I really like the fact that multiple starting landscapes are in the rules and they actually feel different to play. What feels slightly odd is that the games two most stringent limitations (cannot shift mountains, cannot walk over water) both can be removed by upgrading the respective ability a lot. I’m not quite sure if this helps or hinders the game as I find the spatial restrictions of Oros the most interesting part of it. If for example, one never could walk over water, this would make volcanos that more important.

In general, it feels like there are 1-2 strategies that work well for anyone and another 1-2 approaches that might work well when players really know what they are doing or there is a particular initial setup. At first, I was a bit disappointed about that, but Oros is limited in what it can do while still aiming for that race-character. Based on my plays so far, I would say the really interesting challenge lies in the spatial situations and not in the tech tree. You’d be surprised how many different approaches of producing a mountain there are and trying to find the one that doesn’t give your opponent an edge is quite tricky.

One negative note besides the aforementioned playmat’s blurriness is that the coating of the main board looks nice, but I already have a giant scratch on the backside and I have no idea how that happened.

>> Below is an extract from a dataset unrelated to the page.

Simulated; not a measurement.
{"formula": "Ca2Pd4Zn3", "space_group": "Cmce", "property": "optical response and colour of a metal", "method": {"name": "r²SCAN", "program": "dft", "known_error": "In our tests on 21 metals, its reflectance near 633 nm missed the measured one by 4 percentage points in the median, but by 19 to 28 in copper, TiN and AuAl₂, and in an earlier test by 38 in VN."}, "notes": ["The spectrum is that of independent particles, without local fields or spin–orbit coupling. The free electrons' damping isn't calculated, but taken as 0.1 eV. The transitions between bands are smeared by 0.1 eV, and their lifetimes, which would smooth peaks and dips, are left out.", "A reflectance is a flat surface's at normal incidence, and the colour is that of its mirror reflection in daylight. They and ε are means over polarisations. The film is free-standing and has that mean ε, and the sunlight is AM1.5G. The sphere is far smaller than the wavelength, and a value for a range is a mean over photon energy.", "The lowest plasmon is taken as the first energy at which ε₁ rises through zero with an ε₂ under 2, or under 5 if that zero is sharp. The strongest peak of energy loss can lie far higher. Over 8 eV ε₁ often grazes zero, so the plasmon can be many eV wide, and another zero could have counted. Its energy hasn't been tested against measurement."], "structure": {"cell": {"a": 5.62, "b": 15.168, "c": 7.463}, "sites": [["Ca", "8f", 0, 0.1075, 0.4131], ["Pd", "8e", 0.25, 0.4367, 0.25], ["Pd", "8f", 0, 0.1766, 0.0189], ["Zn", "4a", 0, 0, 0], ["Zn", "8e", 0.25, 0.2693, 0.25]], "relaxed_in": "r²SCAN", "starting_structure": "a calculated one from the Open Quantum Materials Database"}, "values": {"unscreened_plasma_energy_of_free_electrons_eV": 3.67, "least_unscreened_plasma_energy_over_polarisations_eV": 3.41, "polarisation_of_plasmon_and_onset": "along c", "lowest_plasmon_eV": 10.45, "interband_onset_eV": null, "reflectance_percent": {"450 nm": 51, "550 nm": 57, "633 nm": 63, "650 nm": 63}, "permittivity_at_633_nm": {"ε1": -8.5, "ε2": 14}, "interband_ε2": {"0.5 eV": 103, "0.75 eV": 67, "1 eV": 43, "1.25 eV": 29, "1.5 eV": 21, "2 eV": 13, "3 eV": 8.6, "5 eV": 4.6}, "plasmonic_quality_−ε1/ε2_at_633_nm": 0.63, "colour_CIELAB": {"L*": 81, "a*": 2, "b*": 6, "C*": 6}, "sunlight_absorbed_by_an_opaque_piece_percent": 35, "daylight_through_a_10_nm_film_percent": 34, "width_of_hyperbolic_range_eV": 0.0, "absorption_of_a_small_sphere_in_water_um2_per_um3": {"400 to 700 nm": 24, "700 to 1350 nm": 4.8}, "mean_interband_ε2_from_800_to_2500_nm": 49}, "ground_state": {"method": "r²SCAN", "program": "dft", "energy_above_hull_meV_per_atom": 5, "magnetic_order": "none"}, "notes_on_the_results": {"notes": ["The free electrons' plasma energy is 3.67 eV (3.4 along a, 3.8 along b and 3.8 along c). The plasmon is given for light polarised along c, where the crystal conducts best. That polarisation's ε₁ first rises through zero at 7.50 eV, but with an ε₂ of 2.4 that is too damped to count as a plasmon. With such a loss a zero counts only if its width is under a fifth of its energy, and this one's width is 7.27 eV. The lowest zero that is sharp, or has little loss, is the plasmon at 10.45 eV.", "For light polarised along c, the ε₂ of the transitions between bands is already over 1 at 0.3 eV, the lowest energy that is looked at, so no onset is given. A clear window, in which it stays under 1 just above the plasmon, is looked for only where the plasmon lies under 5 eV.", "At 633 nm, by axis, ε is −4.2 + 13i along a, −10 + 15i along b and −11 + 13i along c. Depending on the polarisation, it reflects 54% along a, 66% along b and 67% along c, a contrast of 13 points.", "The absorption of a small sphere of it in water has no strong, clear peak between 0.5 and 5 eV, but rises to 97 μm² per μm³ by 5 eV. The sphere's plasmon needs ε₁ near −3.5 and a small ε₂.", "From 7.50 eV to 7.72 eV, ε₁ is negative for one polarisation and positive for another, and that is the widest of several such stretches. But to count as hyperbolic it has to be larger in size than ε₂ in both, and no such range is 0.05 eV wide. Within that stretch it comes nearest at 7.65 eV, where ε is −0.13 + 2.4i along a, 0.12 + 2.3i along b and 0.04 + 2.4i along c."]}, "run_times": {"this_property": ["r²SCAN single point with independent-particle optics (18 atoms, 192 k-points, 96-point k-mesh for the optics, 284 bands, k·p interpolation between the k-points): 75 s on 16 vCPUs (AMD EPYC)."]}}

I keep my gaming tables clean, but something must have gotten under there and really gone to town. A number of people have reported their player boards to warp and while this has happened to me as well, it isn’t as much as it would be an issue for me. However, it already seems to be scuffed up.

To wrap this up, Oros isn’t perfect but quite a fascinating game, an impressive effort for a first time designer and even more so for a one person designer-publisher! In some areas it feels over-designed (e.g. I think the cover would have looked even more amazing if there weren’t the white circles with the logos of the gods on it), I still haven’t found out what the giant hole in the bottom inlay is supposed to be for (hopefully future expansions), and the variants don’t feel that attractive to me. There are also some small usability problems like the fact that it is really easy to forget the initial limit of only being allowed to have one meeple on the board. But it is endearing as hell, from the artwork to the land shifting mechanisms to the tiny cute meeples. Once you see a meeple hopping off its sacred site onto a tile and then coasting along as it is shifted to another, better location on the board, you will struggle not to smile. Or another player shouts “heeeey” as you move their freshly created landmasses closer to where you are and the whole table erupts in laughter.

I can see a bright future for Oros, but it isn’t there quite yet. Give it a different automa that works well for two players and is more puzzle-like predictable, add some additional tiles that make the spatial puzzle tighter (e.g. tiles which one cannot walk through or whatever), and it will be an amazing hit. Some form of challenges or scenario/event deck that force players to follow different strategies (e.g. no one is allowed to upgrade movement over step 2 this game) would also be great. Up ’til then, I definitely recommend you check this game out. It’s fresh, it’s fun, just be aware of its quirks and you will have a good time!